I’ve been hearing that word “scale” a lot lately, I think because it sounds exciting and technological. Ten years ago everyone in the community benefit sector — nonprofits and foundations — talked about “replicating” programs. I think that word was popular because it sounded smart.
Either way, it amounts to a similar idea: If you think it through properly, and apply money properly, you can take what works in one context and make it work elsewhere.

It’s a reasonable thought and in many cases it’s probably right. But there’s something missing.
To me, the “scale” and “replication” terminology is too mechanistic and doesn’t capture what is at play.
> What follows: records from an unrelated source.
Machine-learning estimates, not calculations

According to ML-predicted r2SCAN+rVV10, Fe (110)/Ti-terminated Ti2AlC (0001) (211 MAX structure) (remark: this method has passed no lab check, and failed one on pairs that react) has an interfacial work of separation of 4.76 J/m^2.
At the ML-predicted r2SCAN+rVV10 level, Im-3m Ta(110) on Pm-3m ScAl3(100) shows an interfacial work of separation of 3.89 J/m^2.
At the ML-predicted r2SCAN+rVV10 level, HoRh (110)/Mo3Al2C (110) shows an interfacial work of separation of 3.42 J/m^2.
At the ML-predicted r2SCAN+rVV10 level, ScPt3 (100)/AgCl (100) (remark: this method failed a lab check: work of separation) shows an interfacial work of separation of 1.83 J/m^2.
At the ML-predicted r2SCAN+rVV10 level, Ni2Ge (100)/Cu2ZnGeS4 (001) (remark: this method failed a lab check: work of separation) shows an interfacial work of separation of 1.56 J/m^2.
According to ML-predicted r2SCAN+rVV10, P6/mmm ThNi2(10-10) on C2/m As2Te3(001) (remark: this method failed a lab check: work of separation) has an interfacial work of separation of 3.28 J/m^2.
According to ML-predicted r2SCAN+rVV10, CoAl (100)/PdSi (011) has an interfacial work of separation of 4.57 J/m^2.
At the ML-predicted r2SCAN+rVV10 level, HfH2 (101)/ZrTe (10-11) shows an interfacial work of separation of 1.97 J/m^2.
According to ML-predicted r2SCAN+rVV10, NiSi (001)/Sc2O3 (110) (remark: this method failed a lab check: work of separation) has an interfacial work of separation of 2.14 J/m^2.
At the ML-predicted r2SCAN+rVV10 level, Au (110)/Cs (110) shows an interfacial work of separation of 1.21 J/m^2.
At the ML-predicted r2SCAN+rVV10 level, TiIr3 (100)/VTc (110) shows an interfacial work of separation of 5.83 J/m^2.
According to ML-predicted r2SCAN+rVV10, Fm-3m VH2(110) on Fm-3m MgSe(100) (remark: this method failed a lab check: work of separation) has an interfacial work of separation of 0.83 J/m^2.
According to ML-predicted r2SCAN+rVV10, Pd(001) on Sn-ended SrSnO3(010) (orthorhombic perovskite structure) (remark: this method failed a lab check: a work of adhesion's change between two substrates) has an interfacial work of separation of 1.87 J/m^2.
According to ML-predicted r2SCAN+rVV10, P63/mmc V2AlC(0001) on Pnna SnWO4(010) (remark: this method failed a lab check: work of separation) has an interfacial work of separation of 1.35 J/m^2.
According to ML-predicted r2SCAN+rVV10, Re (0001)/VSi-terminated V3Si (001) (A15 structure) (remark: this method has passed no lab check, and failed one on pairs that react) has an interfacial work of separation of 5.53 J/m^2.
At the ML-predicted r2SCAN+rVV10 level, TiN (001)/SiC (10−10) (4H structure) (remark: this method failed its lab check) shows an interfacial work of separation of 2.23 J/m^2.
At the ML-predicted r2SCAN+rVV10 level, Bi2O2S (021)/AgGaTe2 (110) shows an interfacial work of separation of 0.3 J/m^2.
According to ML-predicted r2SCAN+rVV10, TmAu (100)/Ba3SnO (100) has an interfacial work of separation of 1.73 J/m^2.
According to ML-predicted r2SCAN+rVV10, YCu5 (10-10)/Sr2NBr (0001) (remark: this method failed a lab check: work of separation) has an interfacial work of separation of 0.65 J/m^2.
At the ML-predicted r2SCAN+rVV10 level, Ta (110)/ScRh3 (100) shows an interfacial work of separation of 6.33 J/m^2.
At the ML-predicted r2SCAN+rVV10 level, Ti5Te4 (100)/HgF2 (111) (remark: this method failed a lab check: work of separation) shows an interfacial work of separation of 2.1 J/m^2.
At the ML-predicted r2SCAN+rVV10 level, NbP (001)/CaIn2P2 (0001) (remark: this method failed a lab check: work of separation) shows an interfacial work of separation of 2.67 J/m^2.
According to ML-predicted r2SCAN+rVV10, SmRh (110)/TiSi2 (111) [Fddd] has an interfacial work of separation of 2.85 J/m^2.
At the ML-predicted r2SCAN+rVV10 level, Lu (0001)/Cu2SiS3 (010) (remark: this method failed a lab check: work of separation) shows an interfacial work of separation of 2.76 J/m^2.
Surrogate-model predictions

formula & theory & remark & ideal work of separation [J/m^2] \\
\hline
YGe(010)/AuZn(111) stack & estimated r2SCAN+rVV10 & - & 2.4 \\
NiAl(110) on a LaGaO$_3$(100) substrate & estimated r2SCAN+rVV10 & this method failed a lab check: a work of adhesion's change between two substrates & 1.5 \\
Estimated by a model fitted to DFT

formula; theory; remark; interface separation energy [J/m²]
CaPdF6 (01-12) with a HfGe2 (001) overlayer; ML-estimated r2SCAN+rVV10; this method failed a lab check: work of separation; 2.64
Pm-3m LaZn(100) on R-3m PtCoO2(01-12); ML-estimated r2SCAN+rVV10; -; 3.2
SrTl (100) with a PtSi (011) overlayer; ML-estimated r2SCAN+rVV10; -; 2.1
Au (110) with a NiSi2 (110) overlayer; ML-estimated r2SCAN+rVV10; -; 2.46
Estimated by a model fitted to DFT

α-Al2O3 [R-3c], interstitial Cl atom with Se substituting for O as its nearest neighbour | ML-HSE06 (remark: shallow levels aren't counted) | transition level below conduction band (0/-1) 3.55 eV
beta-Ga2O3 [C2/m], C atom occupying an O site next to a Fe interstitial | ML-predicted HSE06 (remark: shallow levels aren't counted) | energy of the +1/0 transition below the conduction band bottom 1.27 eV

It implies that with a big enough brain you can do just about anything.
But good programs grow — organically. Like mushrooms. Instead of going around and try to find them to give them more funding, we perhaps ought to look more at creating the right conditions for them to grow and spread from place to place. In some cases this might be funding, but in other cases (perhaps more cases) it might be leadership training, or some other catalytic intervention.
We’re in danger, in the policy world, of being too clever by half. Indeed, I am growing to fear that we’ll look back on this period as “that time when we were overoptimistic about the power of our plans and technologies.”